Van Beurden’s total pay includes 5.6 million euros in salary, bonus and shares plus pension and other items, the company said on Thursday.
His 2014 compensation, when calculated in British pounds, places him as the second-highest-paid senior executive on the FTSE 100 share index after WPP chief executive Martin Sorrell, whose 2013 pay package reached 29.8 million pounds, according to think tank High Pay Centre.
Shell chief financial officer Henry Simon’s total remuneration rose by 46 percent in 2014 from a year earlier to 6.485 million euros.
Van Beurden was appointed to the top position on Jan. 1, 2014 and his prior year’s salary was not disclosed.
The pay levels could revive investor protest after earnings per share in 2014 declined by around 8.5 percent to $2.38 per share.
“Van Beurden is doing quite well at a time when the oil price is going down,” said Deborah Hargreaves, High Pay Centre director.
“Is there an argument that if he is rewarded when the oil price goes up, he should sacrifice some of that reward when the oil price goes down?
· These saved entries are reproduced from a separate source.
O 1.451 6.617 38.322
O 0.289 2.864 38.534
O 1.057 9.701 38.533
O -6.128 6.626 38.568
Er 5.167 4.404 39.274
O 7.057 5.477 39.402
O -3.76 7.92 39.547
Er 2.426 8.388 39.63
Sr 1.409 0.928 40.11
O -0.959 5.278 40.148
Er -1.812 7.249 40.196
Er -5.102 6.263 40.478
O 3.697 4.648 40.742
O -6.384 4.513 40.889
Sr 1.346 5.107 40.901
Er 7.646 5.203 41.402
O 1.829 7.391 41.451
Sr -2.322 3.927 41.55
O -3.225 6.247 41.72
O -6.405 7.265 41.805
O -1.244 8.585 41.827
O 0.053 0.315 41.992
O -2.39 1.452 42.616
Er 3.894 3.582 42.609
O 5.978 4.287 42.574
O -0.305 3.935 42.707
Sr 0.903 9.142 42.743
Sr 3.473 7.056 43.243
Er -2.717 7.733 43.378
O 2.431 4.826 43.506
Er -0.309 1.889 43.571
Sr -6.169 5.811 44.064
Er 0.343 5.328 44.292
Er 6.518 5.569 44.27
O -4.711 7.782 44.44
O -1.853 6.274 44.795
O 1.507 7.394 44.79
O 1.071 0.632 44.886
O -5.434 3.566 44.865
O -2.168 9.248 45.069
O -1.71 1.429 45.308
O 4.773 6.048 45.332
O 0.389 3.581 45.376
Sr -3.015 3.896 46.056
Sr 3.231 3.911 46.168
Sr 0.124 9.261 46.23
Er 3.309 7.631 46.364
Er -2.997 7.56 46.462
Er 0.194 1.839 46.618
Sr 6.603 6.173 47.256
O -3.312 5.713 47.642
O 5.102 3.142 47.687
O 3.062 5.758 47.698
O 5.053 8.068 47.707
O 1.937 8.64 47.742
O 1.865 2.539 47.79
O -1.563 2.717 47.77
O 9.147 5.562 47.805
O -1.425 8.161 47.758
Ga -3.201 5.583 49.437
Ga 4.853 2.813 49.453
Ga 3.17 5.601 49.473
Ga -1.569 8.267 49.537
Ga 1.673 8.335 49.488
Ga 4.803 8.271 49.486
Ga -0.034 0.034 49.56
Ga 1.65 2.744 49.551
Ga -1.539 2.786 49.556

A periodic stack with two interfaces, and hydrogen caps where the channel is cut (Er28Ga120H18N120O70Sr19), relaxed in r2SCAN:
375
Lattice="9.5674 5.5237 0 -9.5674 5.5237 0 0 0 48.8505" pbc="T T T"
Ga 0.06 5.436 0.021
Ga 3.344 5.602 0.008
Ga -1.641 8.347 0.028
Ga 1.559 8.273 0.009
Ga -4.805 2.818 0.428
N 0.023 1.891 0.578
N -1.557 4.549 0.633
N -7.958 4.603 0.593
N 1.72 4.648 0.629
N 4.863 4.55 0.61
N -4.73 4.679 0.577
N 8.05 4.659 0.632
N -0.039 7.338 0.601
N 6.358 7.341 0.592
N -6.378 7.352 0.646
N -3.178 7.357 0.65
N 3.163 7.416 0.724
Ga 0.006 1.849 2.535
Ga 3.188 1.847 2.573
Ga -7.977 4.61 2.553
Ga -1.593 4.592 2.569
Ga 1.612 4.602 2.573
Ga 4.799 4.586 2.562
Ga 7.991 4.614 2.575
Ga -4.777 4.655 2.599
Ga 6.405 7.346 2.602
Ga -3.192 7.367 2.577
Ga -0.013 7.359 2.571
Ga 3.161 7.357 2.663
N 0 0 3.237
N -4.784 2.762 3.237
N -1.595 2.762 3.237
N 1.595 2.762 3.237
N 4.784 2.762 3.237
N -6.378 5.524 3.237
N -3.189 5.524 3.237
N 0 5.524 3.237
N 3.189 5.524 3.237
N 6.378 5.524 3.237
N -1.595 8.286 3.237
N 1.595 8.286 3.237
Ga 0 0 5.194
Ga -4.784 2.762 5.194
Ga -1.595 2.762 5.194
Ga 1.595 2.762 5.194
Ga 4.784 2.762 5.194
Ga -6.378 5.524 5.194
Ga -3.189 5.524 5.194
Ga 0 5.524 5.194
Ga 3.189 5.524 5.194
Ga 6.378 5.524 5.194
Ga -1.595 8.286 5.194
Ga 1.595 8.286 5.194
N -3.189 1.841 5.835
N 0 1.841 5.835
N 3.189 1.841 5.835
N -7.973 4.603 5.835
N -4.784 4.603 5.835
N -1.595 4.603 5.835
N 1.595 4.603 5.835
N 4.784 4.603 5.835
N 7.973 4.603 5.835
N -3.189 7.365 5.835
N 0 7.365 5.835
N 3.189 7.365 5.835
Ga -3.189 1.841 7.792
Ga 0 1.841 7.792
Ga 3.189 1.841 7.792
Ga -7.973 4.603 7.792
Ga -4.784 4.603 7.792
Ga -1.595 4.603 7.792
Ga 1.595 4.603 7.792
Ga 4.784 4.603 7.792
Ga 7.973 4.603 7.792
Ga -3.189 7.365 7.792
Ga 0 7.365 7.792
Ga 3.189 7.365 7.792
N 0 0 8.432
N -4.784 2.762 8.432
N -1.595 2.762 8.432
N 1.595 2.762 8.432
N 4.784 2.762 8.432
N -6.378 5.524 8.432
N -3.189 5.524 8.432
N 0 5.524 8.432
N 3.189 5.524 8.432
N 6.378 5.524 8.432
One N vacancy (Cs12N23Nb12, charge -1, atomic moments summing to 1.4 μB), loosely relaxed in r2SCAN:
47
Lattice="-8.8945 -4.4472 4.4472 -4.4472 4.4472 8.8945 -4.4472 8.8945 -4.4472" pbc="T T T"
N -4.664 6.496 -2.418
N -6.671 8.898 -2.206
Nb -5.518 7.738 -1.176
N -2.24 2.282 0.036
N -6.65 6.667 0.004
N -9.09 4.459 0.183
Cs -7.731 1.124 1.089
Nb -3.331 1.114 1.115
Cs -7.787 9.95 1.063
Nb -7.81 5.603 1.164
Cs -12.158 5.686 1.181
N -4.465 2.192 2.247
N -6.683 4.413 2.188
N -8.66 6.85 2.405
N -10.962 9.026 2.378
Nb -10.049 -1.081 3.306
Cs -5.54 -1.131 3.273
Cs -10.065 3.216 3.271
Nb -5.576 3.329 3.341
Cs -5.512 7.837 3.332
Nb -9.808 7.955 3.521
N -13.139 4.458 4.232
N -8.874 -0.005 4.443
N -4.434 4.458 4.418
N -6.675 2.221 4.473
N -10.915 6.844 4.673
Nb -7.957 9.831 5.373
Cs -7.791 5.505 5.548
Nb -12.166 5.604 5.516
Cs -12.265 9.953 5.549
Cs -12.258 1.122 5.607
Nb -7.741 1.08 5.613
N -6.815 8.767 6.532
N -8.918 2.163 6.699
N -11.151 4.418 6.656
N -13.334 6.678 6.659
N -15.548 8.903 6.671
Cs -10.069 -1.124 7.804
Nb -10.012 3.331 7.776
Cs -5.535 3.388 7.806
Nb -14.507 7.739 7.809
Cs -10.003 7.83 7.819
N -15.733 6.487 8.672
N -11.129 2.255 8.926
N -8.899 4.46 8.883
Nb -12.24 1.117 10.02
N -13.361 2.227 11.128

One N vacancy (Cs12N23Nb12, charge -2, atomic moments summing to 0.7 μB), loosely relaxed in r2SCAN:
47
Lattice="-8.8945 -4.4472 4.4472 -4.4472 4.4472 8.8945 -4.4472 8.8945 -4.4472" pbc="T T T"
N -4.705 6.476 -2.425
Nb -5.529 7.735 -1.185
N -2.272 2.274 -0.027
N -6.676 6.664 -0.006
N -9.138 4.457 0.218
Nb -3.328 1.13 1.101
Cs -7.651 1.168 1.058
Cs -7.877 9.903 1.093
Nb -7.823 5.594 1.173
Cs -12.094 5.843 1.257
N -2.209 0.017 2.222
N -4.402 2.248 2.247
N -6.703 4.377 2.177
N -8.616 6.854 2.435
N -10.938 9.019 2.399
Cs -5.499 -1.17 3.183
Cs -10.161 3.081 3.185
Nb -10.052 -1.056 3.288
Nb -5.566 3.327 3.342
Cs -5.541 7.87 3.426
Nb -9.777 7.954 3.563
N -13.13 4.455 4.214
N -4.441 4.49 4.401
N -8.901 0.008 4.476
N -6.594 2.153 4.467
N -10.905 6.845 4.715
Nb -7.997 9.816 5.344
Cs -7.82 5.444 5.519
Nb -12.167 5.594 5.521
Cs -12.245 9.903 5.464
Nb -7.712 1.069 5.628
Cs -12.293 1.168 5.694
N -6.828 8.768 6.512
N -11.163 4.376 6.64
N -8.831 2.194 6.748
N -13.336 6.675 6.669
Cs -10.161 -1.161 7.849
Nb -9.997 3.327 7.777
Cs -5.5 3.434 7.84
Nb -14.527 7.735 7.814
Cs -9.916 7.868 7.798
N -15.763 6.465 8.629
N -11.087 2.199 8.899
N -8.978 4.489 8.94
Nb -12.241 1.13 10.015
N -11.125 0.014 11.135
N -13.327 2.317 11.067

One Cs vacancy (Cs11N24Nb12, charge -1), loosely relaxed in r2SCAN:
47
Lattice="-8.8945 -4.4472 4.4472 -4.4472 4.4472 8.8945 -4.4472 8.8945 -4.4472" pbc="T T T"
N -4.292 6.888 -2.263
N -2.399 4.327 -2.109
N -6.866 8.814 -2.021
Nb -5.527 7.769 -1.04
N -9.104 4.731 -0.123
N -6.379 6.394 0.052
N -2.037 2.155 0.166
Cs -7.879 10.071 1.042
Cs -7.829 1.089 1.133
Nb -3.34 1.07 1.138
Nb -7.822 5.584 1.077
N -4.618 2.264 1.991
N -8.722 6.964 2.127
N -7.08 4.242 2.278
Cs -10.258 3.602 3.085
Nb -5.642 3.346 3.24
Nb -9.979 -1.171 3.338
Nb -9.996 7.813 3.343
Cs -5.615 7.778 3.268
Cs -5.858 -1.331 3.52
N -4.468 4.66 4.082
N -8.781 0.031 4.294
N -10.876 6.489 4.488
N -8.986 9.034 4.471
N -6.426 2.198 4.601
N -13.421 4.512 4.582
Cs -12.06 1.066 5.544
Nb -7.773 1.152 5.541
Cs -12.228 10.072 5.546
Cs -7.734 5.414 5.567
Nb -12.193 5.606 5.637
Nb -7.739 10.016 5.588
N -9.052 2.33 6.406
N -13.168 6.979 6.595
N -6.859 -0.013 6.818
N -11.315 4.478 6.955
Cs -9.677 -1.436 7.534
Nb -14.496 7.818 7.745
Nb -9.996 3.322 7.789
Cs -9.969 7.787 7.77
Cs -5.304 3.591 8.11
N -8.697 4.405 8.737
N -15.298 6.486 8.932
N -10.861 2.123 9.056
Nb -12.248 1.046 9.891
N -11.415 -0.289 11.041
N -13.397 2.201 10.975

One interstitial N atom (Cs12N25Nb12, charge +1), loosely relaxed in r2SCAN:
49
Lattice="-8.8945 -4.4472 4.4472 -4.4472 4.4472 8.8945 -4.4472 8.8945 -4.4472" pbc="T T T"
N -6.656 8.807 -2.189
N -4.082 6.811 -2.08
Nb -5.499 7.747 -1.038
N -6.552 6.398 -0.142
N -9.109 4.551 0.108
N -2.029 2.338 0.233
Cs -12.359 5.376 0.964
Cs -7.703 1.088 1.101
Nb -7.785 5.582 1.125
Cs -7.786 10.067 1.125
Nb -3.265 1.147 1.168
N -8.643 6.977 2.166
N -4.41 2.261 2.278
N -6.826 4.366 2.299
Nb -10.244 7.683 3.064
Nb -10.013 -1.061 3.331
Cs -9.977 3.416 3.268
Cs -5.509 7.746 3.331
Cs -5.594 -1.04 3.407
Nb -5.57 3.361 3.402
N -10.213 9.575 4.044
N -9.18 0.516 4.109
N -11.112 6.404 4.173
N -4.519 4.629 4.446
N -9.108 9.054 4.37
N -6.53 2.197 4.638
N -13.608 4.47 4.743
Cs -7.946 5.654 5.396
Nb -7.868 1.043 5.457
Cs -12.14 1.107 5.634
Nb -12.191 5.517 5.57
Nb -7.675 10.028 5.622
Cs -12.45 10.141 5.773
N -7.018 -0.595 6.126
N -11.015 4.321 6.532
N -6.9 8.505 6.473
N -15.521 8.728 6.562
N -12.938 6.853 6.777
N -8.756 2.045 6.873
Cs -5.784 3.568 7.564
Cs -9.93 -1.142 7.831
Nb -9.902 3.324 7.795
Nb -14.356 7.752 7.776
Cs -9.966 7.815 7.898
N -8.789 4.583 8.785
N -15.391 6.41 8.82
N -11.048 2.34 9.027
Nb -12.179 1.143 10.057
N -13.152 2.259 11.335

One interstitial N atom (Cs12N25Nb12, charge -1), loosely relaxed in r2SCAN:
49
Lattice="-8.8945 -4.4472 4.4472 -4.4472 4.4472 8.8945 -4.4472 8.8945 -4.4472" pbc="T T T"
N -6.66 8.69 -2.373
N -4.072 6.81 -2.118
Nb -5.454 7.764 -1.136
N -6.469 6.524 -0.015
N -8.962 4.556 0.078
N -2.104 2.374 0.238
Cs -12.377 5.492 0.955
Nb -3.29 1.094 1.115
Cs -7.575 10.131 1.073
Cs -7.673 1.095 1.15
Nb -7.704 5.569 1.17
N -6.703 4.305 2.275
N -8.68 6.787 2.31
N -4.416 2.066 2.367
Cs -10.098 3.406 3.135
Nb -10.129 -1.076 3.269
Nb -10.029 7.887 3.272
Nb -5.516 3.279 3.418
Cs -5.556 7.822 3.377
Cs -5.501 -1.044 3.518
N -8.762 9.517 3.619
N -9.105 0.369 4.116
N -4.373 4.516 4.392
N -13.453 4.64 4.406
N -10.885 6.53 4.475
N -6.555 2.206 4.675
N -9.763 9.34 4.748
Cs -7.894 5.417 5.419
Nb -7.874 1.033 5.493
Nb -7.866 9.927 5.48
Cs -12.227 1.12 5.582
Nb -12.157 5.559 5.554
Cs -12.41 10.074 5.813
N -6.943 -0.434 6.418
N -7.039 8.445 6.429
N -11.226 4.226 6.655
N -13.131 6.799 6.704
N -8.868 2.073 6.8
N -15.692 8.732 6.797
Cs -5.75 3.218 7.738
Cs -10.016 7.774 7.72
Cs -9.907 -1.071 7.808
Nb -9.99 3.291 7.831
Nb -14.39 7.726 7.88
N -8.863 4.607 8.719
N -15.235 6.458 9.06
N -10.953 2.261 9.178
Nb -12.202 1.088 10.115
N -13.331 2.213 11.241

One interstitial N atom (Cs12N25Nb12, charge +2, atomic moments summing to 0.7 μB), loosely relaxed in r2SCAN:
49
Lattice="-8.8945 -4.4472 4.4472 -4.4472 4.4472 8.8945 -4.4472 8.8945 -4.4472" pbc="T T T"
N -6.643 8.765 -2.22
N -4.018 6.858 -2.081
Nb -5.475 7.746 -1.053
N -6.507 6.382 -0.135
N -9.095 4.618 0.026
N -2.049 2.351 0.267
Cs -12.383 5.362 0.922
Cs -7.742 10.069 1.007
Cs -7.706 1.095 1.093
Nb -7.766 5.561 1.081
Nb -3.271 1.125 1.181
N -6.834 4.291 2.209
N -8.668 6.948 2.18
N -4.408 2.192 2.348
Nb -10.243 7.655 3.041
Nb -10.03 -1.086 3.345
Cs -9.93 3.418 3.278
Cs -5.453 7.727 3.316
Cs -5.665 -1.005 3.386
Nb -5.58 3.351 3.385
N -9.134 0.473 4.102
N -11.076 6.367 4.148
N -10.174 9.537 4.214
N -4.536 4.665 4.378
N -9.041 9.159 4.358
N -6.57 2.256 4.667
N -13.61 4.49 4.721
Cs -7.897 5.623 5.421
Nb -7.887 1.07 5.463
Cs -12.111 1.118 5.639
Nb -12.199 5.529 5.554
Nb -7.593 10.066 5.655
Cs -12.553 10.214 5.808
N -7.004 -0.559 6.182
N -6.915 8.506 6.504
N -11.088 4.338 6.592
N -15.6 8.669 6.567
N -12.953 6.916 6.697
N -8.817 2.066 6.845
Cs -5.837 3.541 7.571
Nb -14.356 7.764 7.744
Cs -9.933 -1.106 7.817
Nb -9.947 3.333 7.82
Cs -9.967 7.785 7.926
N -8.805 4.58 8.793
N -15.261 6.393 8.872
N -11.038 2.335 9.093
Nb -12.214 1.119 10.052
N -13.216 2.191 11.346

N in place of one Nb atom (Cs12N25Nb11, charge +2), loosely relaxed in r2SCAN:
48
Lattice="-8.8945 -4.4472 4.4472 -4.4472 4.4472 8.8945 -4.4472 8.8945 -4.4472" pbc="T T T"
N -4.646 6.697 -2.174
Nb -5.671 7.818 -0.966
Cs -5.601 3.492 -0.907
N -2.214 2.196 0.039
N -8.823 4.424 0.074
N -6.787 6.746 0.288
Cs -12.344 5.403 0.996
Cs -7.669 1.052 1.194
Nb -3.405 1.163 1.17
Nb -7.987 5.619 1.319
Cs -8.14 9.792 1.53
N -4.65 2.396 2.056
N -9.486 6.667 2.24
N -11.083 0.035 2.258
N -11.085 8.298 2.258
N -2.354 0.134 2.477
N -6.983 4.535 2.573
N -10.553 7.22 2.79
Cs -5.388 -1.298 3.169
Nb -10.003 -1.113 3.338
Cs -9.927 3.14 3.412
Nb -5.647 3.339 3.431
N -11.104 6.666 3.856
N -8.863 0.034 4.478
N -13.274 4.425 4.524
N -4.394 4.398 4.454
N -8.801 9.062 4.541
N -6.483 2.013 4.637
Cs -11.812 9.792 5.201
Cs -8.022 6.131 5.321
Nb -12.025 5.618 5.356
Nb -7.76 10.147 5.582
Nb -7.667 0.868 5.675
Cs -12.146 1.053 5.673
N -10.77 4.533 6.357
N -13.053 6.746 6.558
N -8.704 2.014 6.859
Cs -5.799 3.647 7.543
Nb -9.911 3.338 7.694
Cs -14.251 3.49 7.741
Nb -14.308 7.818 7.673
Cs -10.174 -1.3 7.954
N -11.286 2.395 8.691
N -15.516 6.695 8.695
N -8.889 4.399 8.947
Nb -12.171 1.162 9.937
N -10.865 0.133 10.988
N -13.303 2.195 11.128

N in place of one Nb atom (Cs12N25Nb11, charge +4), loosely relaxed in r2SCAN:
48
Lattice="-8.8945 -4.4472 4.4472 -4.4472 4.4472 8.8945 -4.4472 8.8945 -4.4472" pbc="T T T"
N -4.638 6.543 -2.347
N -6.733 8.92 -2.102
Nb -5.57 7.786 -1.068
N -2.231 2.223 -0.006
N -9.035 4.545 0.156
N -6.724 6.783 0.235
Nb -3.379 1.133 1.134
Cs -7.695 1.029 1.153
Cs -12.184 5.643 1.153
Cs -7.933 9.97 1.206
Nb -7.979 5.715 1.322
N -4.605 2.312 2.126
N -6.933 4.538 2.444
N -9.158 6.973 2.502
N -10.872 8.553 2.467
Cs -5.459 -1.238 3.202
Cs -5.407 7.878 3.247
Nb -10.025 -1.083 3.316
Cs -10.037 3.09 3.306
N -10.002 7.792 3.337
Nb -5.658 3.339 3.399
N -10.83 6.98 4.194
N -9.141 8.606 4.201
N -13.184 4.548 4.312
N -4.437 4.422 4.433
N -8.827 -0.059 4.514
N -6.521 2.027 4.612
Nb -12.018 5.714 5.366
Nb -7.964 9.87 5.379
Cs -12.132 9.969 5.408
Cs -7.853 5.772 5.49
Cs -12.189 1.028 5.649
Nb -7.614 0.873 5.725
N -10.897 4.535 6.41
N -13.105 6.779 6.624
N -15.444 8.917 6.606
N -6.777 8.875 6.563
N -8.725 2.029 6.82
Nb -9.94 3.337 7.684
Cs -5.601 3.564 7.741
Nb -14.411 7.785 7.772
Cs -10.135 -1.236 7.881
Cs -10.096 7.879 7.937
N -11.212 2.308 8.737
N -15.694 6.54 8.702
N -8.907 4.422 8.906
Nb -12.208 1.132 9.961
N -13.348 2.221 11.109

N in place of one Nb atom (Cs12N25Nb11, charge +1, atomic moments summing to 0.6 μB), loosely relaxed in r2SCAN:
48
Lattice="-8.8945 -4.4472 4.4472 -4.4472 4.4472 8.8945 -4.4472 8.8945 -4.4472" pbc="T T T"
N -4.639 6.672 -2.182
Nb -5.663 7.812 -0.958
Cs -5.641 3.517 -0.885
N -2.208 2.194 0.038
N -8.83 4.437 0.069
N -6.776 6.76 0.296
Cs -12.344 5.422 0.997
Cs -7.657 1.016 1.239
Nb -3.4 1.163 1.175
Nb -7.996 5.629 1.323
Cs -8.166 9.756 1.505
N -4.643 2.407 2.045
N -9.479 6.669 2.233
N -11.099 8.305 2.244
N -11.082 0.056 2.259
N -2.363 0.127 2.49
N -6.983 4.536 2.58
N -10.558 7.223 2.785
Cs -5.356 -1.337 3.166
Nb -10.006 -1.112 3.335
Nb -5.647 3.34 3.429
Cs -9.887 3.163 3.454
N -11.11 6.668 3.863
N -8.869 0.031 4.472
N -13.277 4.437 4.516
N -4.388 4.4 4.456
N -8.826 9.076 4.516
N -6.488 2.019 4.631
Cs -11.837 9.756 5.175
Nb -12.021 5.628 5.347
Cs -8.054 6.141 5.29
Nb -7.75 10.171 5.593
Nb -7.666 0.862 5.675
Cs -12.101 1.017 5.684
N -10.763 4.535 6.357
N -13.045 6.759 6.568
N -8.711 2.019 6.853
Cs -5.82 3.669 7.521
Nb -9.913 3.339 7.694
Cs -14.229 3.515 7.701
Nb -14.3 7.811 7.68
Cs -10.176 -1.338 7.986
N -11.297 2.407 8.698
N -15.525 6.672 8.702
N -8.887 4.4 8.953
Nb -12.167 1.163 9.942
N -10.852 0.126 10.979
N -13.304 2.193 11.134

Nb in place of one N atom (Cs12N23Nb13, charge +4, atomic moments summing to 1.7 μB), loosely relaxed in r2SCAN:
48
Lattice="-8.8945 -4.4472 4.4472 -4.4472 4.4472 8.8945 -4.4472 8.8945 -4.4472" pbc="T T T"
N -4.851 6.063 -2.474
N -6.495 8.812 -2.284
Nb -5.42 7.682 -1.217
Cs -5.582 2.846 -0.423
N -8.729 4.428 -0.204
N -2.362 2.271 0.003
N -6.58 6.859 0.06
Cs -7.59 10.066 0.924
Cs -12.212 5.519 0.951
Nb -7.703 5.571 1.003
Cs -8.059 0.865 1.111
Nb -3.304 1.073 1.201
N -6.531 4.461 2.049
N -10.829 8.987 2.067
N -8.835 6.603 2.276
N -4.363 2.132 2.44
Cs -5.416 7.639 3.1
Nb -9.858 7.885 3.207
Cs -9.813 3.382 3.284
Nb -10.008 -1.136 3.409
Nb -5.598 3.35 3.352
Cs -5.764 -0.792 3.534
N -12.991 4.389 4.142
N -6.935 2.338 4.347
N -8.963 -0.038 4.61
N -4.613 4.488 4.563
N -10.911 7.242 4.796
Nb -12.131 5.621 5.432
Nb -7.669 9.876 5.432
Cs -12.106 1.042 5.497
Nb -7.809 1.168 5.59
Cs -7.71 5.549 5.664
Cs -12.924 10.539 5.71
Nb -10.417 8.879 5.906
N -13.448 6.465 6.533
N -15.452 8.856 6.525
N -11.053 4.573 6.577
N -8.881 2.203 6.812
Cs -5.611 3.305 7.742
Nb -14.396 7.738 7.672
Cs -9.947 -1.003 7.754
Nb -10.066 3.39 7.791
N -11.298 2.317 8.84
N -15.651 6.694 8.823
N -8.981 4.442 9.025
Nb -12.274 1.113 10.037
N -15.386 4.483 10.962
N -13.259 2.15 11.359

Nb in place of one N atom (Cs12N23Nb13, charge +6), loosely relaxed in r2SCAN:
48
Lattice="-8.8945 -4.4472 4.4472 -4.4472 4.4472 8.8945 -4.4472 8.8945 -4.4472" pbc="T T T"
N -5.226 5.78 -2.276
N -6.598 8.645 -2.169
Nb -5.48 7.632 -1.054
N -8.113 4.447 -0.785
Cs -4.968 2.851 -0.625
N -2.085 2.117 0.032
N -6.548 6.983 0.406
Cs -12.262 5.613 1.023
Cs -7.78 9.963 1.006
Nb -7.707 5.612 1.063
Cs -7.824 1.027 1.158
Nb -3.202 0.973 1.161
N -6.644 4.434 2.085
N -4.304 2.145 2.259
N -9.04 6.524 2.314
N -10.971 8.986 2.388
Nb -9.992 -1.129 3.306
Nb -5.497 3.31 3.28
Cs -5.455 7.818 3.325
Cs -5.608 -1.027 3.361
Cs -9.914 3.286 3.367
Nb -9.923 7.875 3.434
N -13.029 4.445 4.134
N -8.858 0 4.413
N -6.627 2.209 4.422
N -4.41 4.453 4.405
N -11.068 7.559 5.225
Cs -7.587 5.477 5.417
Nb -7.752 1.131 5.546
Nb -12.289 5.707 5.479
Nb -7.881 9.914 5.475
Cs -12.138 1.182 5.676
N -8.926 2.331 6.534
N -13.75 6.357 6.544
N -6.831 8.808 6.525
N -11.174 4.696 6.599
N -15.432 8.904 6.641
Nb -11.137 8.895 6.686
Cs -5.407 3.422 7.589
Cs -10.126 -1.184 7.699
Nb -10.055 3.476 7.652
Nb -14.408 7.729 7.703
N -11.152 2.307 8.754
N -8.867 4.45 8.867
N -15.655 6.817 9.038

I think it is one-sided. There is a lot of upside and not much downside.”
Shell spokeswoman Sally Donaldson said van Beurden’s total figure, published in the company’s annual report, was “unusually high” because it included a variety of extra payments related to his long service with Shell and tax payments.
“This is not the same as this year’s ‘take home pay’,” Donaldson told Reuters in a statement.
“His promotion to CEO, combined with his prior expatriation from the Netherlands to the UK, have resulted in the ‘single figure’ which we have published today, but it’s important to put this figure in appropriate context.”
BP said this month Chief Executive Bob Dudley’s total compensation rose by more than 20 percent to $12.74 million in 2014.
Shell’s earnings on a current cost of supplies basis rose to $19 billion in 2014 from $17 billion a year earlier, despite the near halving in oil prices in the second half of the year.
European oil majors have long argued that they have to pay high salaries to retain talented people who otherwise might leave for higher-paying U.S. firms.
By comparison, Rex Tillerson, the long-serving chief executive of Exxon Mobil, earned $40 million in 2012, falling to $28 million in 2013. Chevron’s chief John Watson’s compensation also fell to $24 million in 2013 from $32.2 million in 2012.
Shell, Europe’s largest oil major, has traditionally been among the best paying companies. It paid over $20 million to its previous CEO Peter Voser in 2012 but halved his remuneration to $11.24 million in 2013 following what the company described as a disappointing performance.